By Pamella Goncalves ·
China plans $295 billion data center push to boost AI dominance

China is preparing to pour about 2 trillion yuan, or $295.43 billion, into data centers over the next five years, a push that shows how Beijing now treats compute as strategic infrastructure on par with chips and energy. The plan is designed to accelerate domestic AI development and chip away at the advantage held by the United States in a race that now shapes industrial policy, military planning and economic power.

The draft is being shaped by key government agencies including the National Development and Reform Commission. Officials want at least 80% of the technology used in the buildout, including AI chips, to come from domestic suppliers, a requirement that would reduce reliance on Nvidia, Advanced Micro Devices and other foreign vendors while pushing China to localize more of its AI stack.

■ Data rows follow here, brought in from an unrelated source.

Computed values

Compound	Symmetry	Case	Theory	Result	observed
trigonal Cu2 Ga1 O4 Sc1	No. 164	(0001) in-plane biaxial strain of +3%	r²SCAN	electron band mass 0.49 m₀	-
SnCdSeTe	R3m	on the lattice of SnGeSeTe	rev-vdW-DF2	average nearest-neighbor distance 2.962 angstrom; mean Cd-site bond distance (CN = 6) 2.967 angstrom	-
tetragonal ordered CuGe0.5Sn0.5O2	No. 99	-	LDA+U	DOS near EF (about ±0.2 eV) 0.313 states/eV per atom	-
monoclinic Ca3 O9 Sn1 Ti2	No. 8	-	MACE-MPA-0 (machine-learned potential)	formation enthalpy -2.93 eV/atom	-
anatase TiO2	-	-	AM05	computed smallest direct gap 2.422 eV	smallest direct gap = 3.5 eV (anatase)
tetragonal Ba1 Nb1 O6 Sr1 Zr1	No. 99	(100) in-plane biaxial strain of +2.4%	PET-OMAD-S (machine-learned potential)	strain energy per atom 16.98 meV atom⁻¹; average in-plane stress (tensile positive) 7.746 GPa	-
orthorhombic ordered AlP0.25As0.5Sb0.25	No. 25	-	PBEsol	electron band mass 0.27 m₀	-
wurtzite H4NF	-	(0001) in-plane biaxial strain of +0.5%	PET-OMat-S (machine-learned potential)	mean atomic volume 10.3 A^3/atom	unstrained H4NF (P63mc): volume = 10.17 Å³/atom (diffraction)
La2Zr2O7	Fd-3m	+4.5% uniaxial strain along [001]	RPBE	electron band mass 1.04 m₀	-
TiZr2N3	P-3m1	-	PET-MAD-S 1.6 (machine-learned potential)	mean atomic volume 11.3 A^3/atom	-
AlBN2	Pmmn	at 2 GPa	LDA	computed smallest direct gap 3.760 eV	-
brownmillerite Sr2In2O5	No. 46	+1.6% strain along the [100] axis, no transverse cell relaxation	HSE06@PBE	computed Eg 2.22 eV	-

That ambition comes with a hard constraint: China is already dealing with a glut of data-center capacity created by a three-year building boom. In some facilities, utilization has been estimated at only 20% to 30%, and more than 100 local state-backed projects have been canceled over the past 18 months. The Ministry of Industry and Information Technology has also been working with China Mobile, China Unicom and China Telecom on a possible national, state-run cloud service to absorb surplus computing power.

The new spending wave also lands in the middle of a broader policy shift. China’s 15th Five-Year Plan elevated the AI Plus initiative, first announced in 2024, with a goal of integrating AI into 90% of the economy by 2030. That makes the data-center push part of a wider state campaign to build the physical backbone for AI deployment, not just the models themselves.

Power will be the other make-or-break issue. The International Energy Agency has projected that global electricity demand to meet data-center needs will rise from 460 TWh in 2024 to more than 1,000 TWh in 2030, a reminder that China’s AI buildout will compete for land, networking, cooling and grid capacity at the same time it tries to outrun U.S. export controls. Washington has recently tightened restrictions on advanced AI-chip shipments to Chinese entities, including overseas subsidiaries, increasing the pressure on Beijing to fund, build and localize its own infrastructure faster.

China — Wikimedia Commons
No machine-readable author provided. Aris Katsaris assumed (based on copyright claims). via Wikimedia Commons (CC BY-SA 3.0)

If China can sustain the spending and avoid repeating the mistakes of its earlier overbuild, the data-center program could become one of the most important state-led attempts yet to narrow the compute gap with American rivals.